On Thursday I took part in a 30-minute discussion about smoking on Mustard TV (Freeview Channel 7, Norfolk area only).
My fellow guests were a nurse and chair of a local NHS group, and an ex-smoker who now works for a stop smoking service. The debate was lively but respectful of other people's opinions.
Off air the atmosphere was friendly and there was none of the tension I sometimes experience with anti-tobacco lobbyists.
Nice as they were there was nevertheless a problem.
Tracy, the nurse, insisted there is evidence that exposure to tobacco smoke in the open air is dangerous to non-smokers.
Bill, the smoking cessation man, took a similar view. To make his point he explained that he invites groups to picture the following scene.
"Walking down a road you see a nice friendly old guy sitting at a bus shelter smoking a pipe; on the other side there's a man on a park bench injecting heroin."
He then asks, "Which side of the road are you going to walk?"
"They always choose the side of the smoker," he told us, but before you cheer his point was this.
Psychological issues aside, "passively the heroin user will not harm anybody". In contrast, smoking "harms everybody", even outside.
Now Tracy and Bill struck me as decent and likeable people. Unlike some anti-smoking campaigners I don't think they would deliberately lie, exaggerate or deceive people.
In other words they genuinely think that passive smoking, indoors or outside, poses a risk to the health of non-smokers.
Worse, Bill seems to think that even the briefest exposure to an old bloke smoking his pipe at a bus shelter is putting other people's health at risk.

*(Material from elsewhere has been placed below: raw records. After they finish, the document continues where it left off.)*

Estimates from a network trained on simulations for materials that may not exist:

monoclinic FeRbSb (space group No. 13) (at 300 K) was studied in ML-r2SCAN+rVV10, where its isochoric heat capacity Cv equals 1.3 MJ/(m³ K).
Within ML-r2SCAN+U, orthorhombic Ba2GaMnO5 (space group No. 62) (at 300 K) is found to have an isochoric heat capacity Cv of 2.2 MJ/(m³ K).
Within ML-r²SCAN, tetragonal GaLiS4Si (space group No. 82) (at 300 K) is found to have an isochoric heat capacity Cv of 1.7 MJ/(m³ K).
monoclinic HO4Sr2 (space group No. 14) (at 300 K) was studied in ML-r2SCAN+U, where its isochoric heat capacity Cv equals 2.3 MJ/(m³ K).
K2Ba2NaSr4As6O24 (space group C2/c) (at 300 K) was studied in ML-r²SCAN, where its isochoric heat capacity Cv equals 2.1 MJ/(m³ K).
Within ML-r2SCAN+U, Ba2Cu2Ga2Cr7Sn2O22 (space group P-3m1) (at 300 K) is found to have an isochoric heat capacity Cv of 2.7 MJ/(m³ K).
rhombohedral ClLu7Mg3O13 (space group No. 161) (at 300 K) was studied in ML-r2SCAN+U, where its isochoric heat capacity Cv equals 2.4 MJ/(m³ K).
Within ML-r²SCAN, rhombohedral I6K2O18Pt (space group No. 148) (at 300 K) is found to have an isochoric heat capacity Cv of 2.1 MJ/(m³ K).
Within ML-r²SCAN, hexagonal F3Nd3Se2Te (space group No. 187) (at 300 K) is found to have an isochoric heat capacity Cv of 1.8 MJ/(m³ K).
triclinic AlHgInO25Sr6Ta6 (space group No. 2) (at 300 K) was studied in ML-r²SCAN, where its isochoric heat capacity Cv equals 2.5 MJ/(m³ K).
Within ML-r2SCAN+U, rhombohedral ordered Sr0.5Ca0.5O2 (space group No. 148) (at 300 K) is found to have an isochoric heat capacity Cv of 2.5 MJ/(m³ K).
rhombohedral Mn3SbSe4 (space group No. 148) (at 300 K) was studied in ML-r²SCAN, where its isochoric heat capacity Cv equals 1.8 MJ/(m³ K).
trigonal Ba3S2Se (space group No. 164) (at 300 K) was studied in ML-r2SCAN+rVV10, where its isochoric heat capacity Cv equals 1.2 MJ/(m³ K).
Within ML-r²SCAN, trigonal Ge6N4O9Sr3 (space group No. 143) (at 300 K) is found to have an isochoric heat capacity Cv of 2.1 MJ/(m³ K).
orthorhombic Ba2Ca2Fe4O11 (space group No. 65) (at 300 K) was studied in ML-r2SCAN+U, where its isochoric heat capacity Cv equals 2.8 MJ/(m³ K).
Within ML-r2SCAN+U, orthorhombic F2Ni2O3Te (space group No. 62) (at 300 K) is found to have an isochoric heat capacity Cv of 2.8 MJ/(m³ K).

The terrifying thing is, Bill and Tracy aren't ordinary members of the public. They are actively engaged in public health yet they believe what I can only describe as mumbo-jumbo.
And there are thousands of Bills and Tracys throughout the country.
Where are they getting their information from and why is no-one in the public health industry challenging it?
The former needs investigation but I've no doubt about the latter.
The reason no-one is challenging this and other myths about smoking is because the endgame (smoking cessation) is considered so important it justifies almost any means.
We see this again and again in public life. If it produces the desired outcome the truth can be twisted and tortured beyond recognition.
The EU referendum is a classic example, with both sides at fault. It's particularly disappointing though that a democratically elected government should resort to such ruthless and systematic propaganda.
Public health campaigns are the same. Myths, estimates and calculations are repeatedly presented as 'facts'.
If the referendum does nothing else it may open people's eyes to the reality of public debate in Britain today.
Meanwhile the truth lies bleeding. How rotten is that?